→ Extracted text:
'''
How to move Unicode data from Excel/csv file to MySQL table?

How to move Unicode data from Excel/csv file to MySQL table?

Post by Kai Schaet » Thu, 06 Aug 2009 21:31:31


I'm hitting a problem with using LOAD DATA to import csv files with non-ASCII
languages to MySQL.
The data is from Excel sheets which I exported with the "Unicode (txt)" option.
This produces a tab-delimited file that is encoded UCS-2 Little Endian (according
to Notepad++). I convert this in Notepad++ either to ANSI or to ANSI/UTF-8
without BOM and then import to MySQL. The result is the same.
- only the first line gets imported
- there seems to be a problem with the detection of the line-end as the last
field also gets the first field of the next line attached to it (and then it
stops)
- non-ASCII characters seem to display correctly (the first line has only two,
though), so the way of encoding the characters is the right one

Example:
a_saefte;10;;nahrungsmittel;10_obst;Ste;juices;Jus;Succhi;Zumos;(Meyve) sulari
is imported as:
a_saefte 10 nahrungsmittel 10_obst Ste juices Jus Succhi Zumos (Meyve) sulari
a_zitrusfruechte

(copied from PHPMyAdmin, international characters may not get encoded correctly
in this posting, forget about that)
a_zitrusfruechte is from the next line but is included in the last field *with*
the linebreak!

Command:
mysql> LOAD DATA LOCAL INFILE '/tmp/Allergene_2.1.ansi.txt' INTO TABLE
`allergene` FIELDS TERMINATED BY ';' ENCLOSED BY '"' ESCAPED BY '\\' LINES
TERMINATED BY '\r\n';
Query OK, 1 row affected (0.00 sec)
Records: 1 Deleted: 0 Skipped: 0 Warnings: 0

The lines *are* terminated by \r\n. Field order and count match exactly. The
problem happens only when I import "correctly" encoded characters. When I import
a csv delimited file (produced by Excel) all lines get imported but the encoding
is not correct, so that characters and the parts after them are missing.
'''
→ Aim of the task:
In the forum post about moving Unicode data from Excel to MySQL, which export option was used to get the data out of the Excel sheets?

→ Source data:
'''
Calculated properties

Task: estimate the DFT (PBEsol) result for Fe2Pt2PdNi (Cm).
Answer: mean density of states in a window of roughly ±0.2 eV centred on EF 0.907 states/eV per atom, near-EF spin polarization -52.86 %, Hill shear modulus 95.12 GPa, isotropic Young's modulus in the Voigt–Reuss–Hill (VRH) scheme 249.7 GPa, highest spin magnetic moment among all atomic sites 3.044 Bohr magnetons and polycrystalline Poisson's ratio ν (Hill average) 0.313

Q: What does hybrid DFT (HSE06) give for orthorhombic Fe3PtNi4 (#65)?
A: The calculated VBM–CBM gap is 0.00 eV.

Task: estimate the r2SCAN+D3(BJ) result for the neutral Se vacancy (VSe) (next to 6 Sr) in rhombohedral Sr3Bi2Se6 (#166) (33-atom cell) (remark: doubtful).
Answer: total spin magnetic moment of the cell 0.249 Bohr magnetons and highest spin magnetic moment among all atomic sites 0.011 Bohr magnetons

Task: estimate the DFT (LDA) result for the (110) surface of tetragonal V2MoRu3 (#123) (8.2 Å film) (remark: doubtful: it includes the strain energy of another functional's geometry).
Answer: surface energy per unit area 3.13 J m⁻²

Task: estimate the DFT (PBEsol) result for tetragonal AgSn (#87).
Answer: ΔEf 0.02 eV/atom

Q: What does DFT (PBEsol) give for the (11-20) surface of trigonal Ru5RhPt2 (#156) (5.4 Å film)?
A: The WF is 4.81 eV.

Q: What does HISS give for the (100) surface of orthorhombic BeCdSe2 (#31) (9.7 Å film)?
A: The calculated VBM–CBM gap is 3.39 eV.

Q: What does HISS give for A15 Nb3Si (#223)?
A: The mean density of states in a window of roughly ±0.4 eV centred on EF is 0.846 states/eV per atom.

Task: estimate the optPBE-vdW result for Ti substituting for Mo (site 3 of 3) in Ta6WMo5 (C2/m) (1 in 10).
Answer: mean density of states in a window of roughly ±0.4 eV centred on EF 0.810 states/eV per atom

Task: estimate the HISS result for an isolated sheet of rhombohedral MnC2O6 (#148) (1 layer).
Answer: conduction-band effective mass 5.51 mₑ

Q: What does hybrid DFT (HSE06) give for the (110) surface of tetragonal Mg3La4Sc (#123) (11.0 Å film)?
A: The mean density of states in a window of roughly ±0.2 eV centred on EF is 0.874 states/eV per atom.

Task: estimate the DFT (PBEsol) result for trigonal ordered Al0.875In0.125P (#164).
Answer: average volume per atom 16.5 Å³ per atom

Q: What does HISS give for Ga2Al6B8CN15 (P1) (remark: doubtful)?
A: The calculated E_gap (HOMO-LUMO) is 2.095 eV.

Task: estimate the r2SCAN+rVV10+SOC result for an isolated sheet of orthorhombic WReSSe3 (#31) (1 layer) (remark: doubtful: the cells may differ in a second way, such as a distortion that only some of them made, so their differences needn't come from the stated change).
Answer: WF 4.45 eV

Task: estimate the DFT (PBEsol) result for a neutral P-on-In antisite (PIn) (site 2 of 2) in monoclinic ordered In0.75Al0.25P0.5As0.5 (#5) (32-atom cell) (remark: doubtful).
Answer: total spin magnetic moment of the cell 0.177 Bohr magnetons and highest spin magnetic moment among all atomic sites 0.022 Bohr magnetons

Task: estimate the DFT (PBEsol) result for the (110) surface of tetragonal NaTaN2 (#122) (3.8 Å film).
Answer: ionisation energy 4.02 eV

Task: estimate the DFT (r2SCAN) result for the neutral Al vacancy (VAl) (next to 1 As and 3 Sb) in monoclinic Ga2AlAsSb2 (#6) (24-atom cell).
Answer: average nearest-neighbor outward relaxation at the defect site -0.180 Å and maximum host-atom displacement 0.273 Å

Task: estimate the DFT (r2SCAN) result for the (100) surface of tetragonal LaNi2SnP (#129) (6.4 Å film).
Answer: mean density of states in a window of roughly ±0.2 eV centred on EF 0.567 states/eV per atom

Task: estimate the DFT (r2SCAN) result for orthorhombic WSSe (#51) (remark: doubtful).
Answer: conduction-band effective mass 0.49 mₑ

Task: estimate the HISS result for orthorhombic PbO2 (#62) (remark: doubtful: the average over energy may be far from the value at the Fermi level itself, and can even change the other way).
Answer: mean density of states in a window of roughly ±0.4 eV centred on EF 0.014 states/eV per atom

Q: What does OFR2 give for a Cl substitutional on F (ClF) (site 5 of 6) in triclinic AuAs2F12 (#2) (1 in 24) (remark: doubtful: it includes the strain energy of another functional's geometry)?
A: The ΔE_sub is 1.23 eV.

Q: What does r2SCAN+D3(BJ) give for the (11-20) surface of rhombohedral Mg3TiRh4 (#166) (4.3 Å film) (remark: doubtful: it includes the strain energy of another functional's geometry)?
A: The surface energy per unit area is 2.13 J m⁻².

Task: estimate the TM result for the (101) surface of tetragonal YB4 (#127) (5.2 Å film) (remark: doubtful: it includes the strain energy of another functional's geometry).
Answer: surface energy per unit area 2.60 J m⁻²

Q: What does PET-OMat-S (machine-learned potential) give for rhombohedral Y2Co3Al (#166)?
A: The ΔEf is -0.30 eV/atom.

Calculated properties

RPBE//rev-vdW-DF2 predicts that Pt₅Al₃ in Pbam has a formation energy of -0.90 eV per atom. Experimentally, it has a formation enthalpy of -704 kJ/mol (quoted from the de Boer and Pretorius compilations).

B2GP-PLYP-D3(BJ)//ωB97X-D3(BJ) predicts that the gas-phase dissociative ionization e⁻ + Ta(NEt2)3 → Ta(NEt2)2⁺ (rearranged) + NEt2 + 2 e⁻ (remark: not checked against measurements; a ground state's spin is unsure) has a thermochemical threshold energy at 0 K of 9.28 eV.

LDA on r2SCAN+rVV10 geometries predicts that a free-standing HfO₂ slab (parent phase: polar orthorhombic Pca21, orientation: (011), cation layers: 8) (c as the polar axis, uptake of 1 HF per surface in a 37 Å² cell) (remark: not checked against measurements; includes the effect of the field from its faces' net charge; it may have no barrier to the lower form; only metastable) has an excess energy per surface area (mean of both faces, relative to the crystal and free HF at 0 K) of 0.809 J/m² and an energy relative to the bulk monoclinic (P21/c) phase and free HF at 0 K of 283.0 meV per cation.

RPBE gives off-center C on Rh's site in Rh2Si in Pnma (the 4c Rh site whose nearest neighbor is Si at 2.39 Å) (remark: not checked against measurements; a host atom left its site as it relaxed) a formation energy relative to that of C's most stable site (extreme Rh-rich limit, where a native defect costs no energy) of 3.11 eV, a formation energy relative to that of C's most stable site (extreme Si-rich limit, where a native defect costs no energy) of 0.41 eV and a formation energy relative to that of C's most stable site (chemical potentials midway between their two extremes) of 1.16 eV.

transition-state theory on rev-vdW-DF2//r2SCAN+rVV10 predicts that the etch step (*Si)2(*SiH)Ge(OH) + H2O(g) + H2O(g) → (*Si)(*SiH)Ge(OH)2 + *SiH + H2O(g) (H2O breaking the Ge-Si back bond, with a second H2O as the proton's relay) on hydrogen-passivated Si₀.₅Ge₀.₅(100)-2×1 surface with a single H bonded to every dimer atom (Ge site with initial bond lengths Ge-O 1.81 Å and Ge-Si 2.40, 2.41, 2.46 Å, breaking the 2.41 Å bond, 1.22 nm² cell) (remark: r2SCAN+rVV10 missed its lab check on barriers; one random arrangement of the alloy) has a log10 of the rate constant of crossing the barrier in s⁻¹ (from the adsorbed state, 25 °C) of -18.2, a log10 of the rate constant of crossing the barrier in s⁻¹ (from the adsorbed state, 250 °C) of -5.5 and a log10 of the rate constant of crossing the barrier in s⁻¹ (from the adsorbed state, 600 °C) of 1.3.

HSE06 (partly with r2SCAN force constants) + T-matrix and Boltzmann transport gives aluminum substituting for tin in rutile SnO₂ (direction-averaged, defect charge -1, carrier-phonon scattering not included) (remark: the same calculation in r2SCAN missed its lab check on dopants that give free carriers; the defect's scattering is probably a little low) a lattice thermal conductivity at 300 K (1e17 defects/cm³) of 47.7 W/(m K), a lattice thermal conductivity at 300 K (1e18 defects/cm³) of 47.6 W/(m K), a lattice thermal conductivity at 300 K (1e19 defects/cm³) of 46.6 W/(m K), a lattice thermal conductivity at 300 K (1e20 defects/cm³) of 39.4 W/(m K) and a lattice thermal conductivity at 300 K (1e21 defects/cm³) of 20.8 W/(m K).

PW6B95-D3(BJ)//ωB97X-D3(BJ) predicts that the ligand-exchange pathway from Ni(CH₂CHCH₂)₂ + AlCl₃ to Ni(CH₂CHCH₂)Cl + Al(CH₂CHCH₂)Cl₂ in the gas phase (remark: not checked against measurements; a lower saddle may exist) has a transition-state enthalpy at 298 K (relative to the separated reactants, singlet path, step 1 of 2) of -46.8 kJ/mol.

a collision-limit estimate on ωB97M(2)//PBE0-D3(BJ) gives the gas-phase reaction GeMe3(hfac) → GeMe3 + hfac (hfac: hexafluoroacetylacetonato) (remark: not checked against measurements) a log10 of an upper bound on the high-pressure rate constant in s⁻¹ (200 °C) of -21.3, a log10 of an upper bound on the high-pressure rate constant in s⁻¹ (300 °C) of -14.0 and a log10 of an upper bound on the high-pressure rate constant in s⁻¹ (400 °C) of -8.9.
'''
→ Reply to the task:
The "Unicode (txt)" option.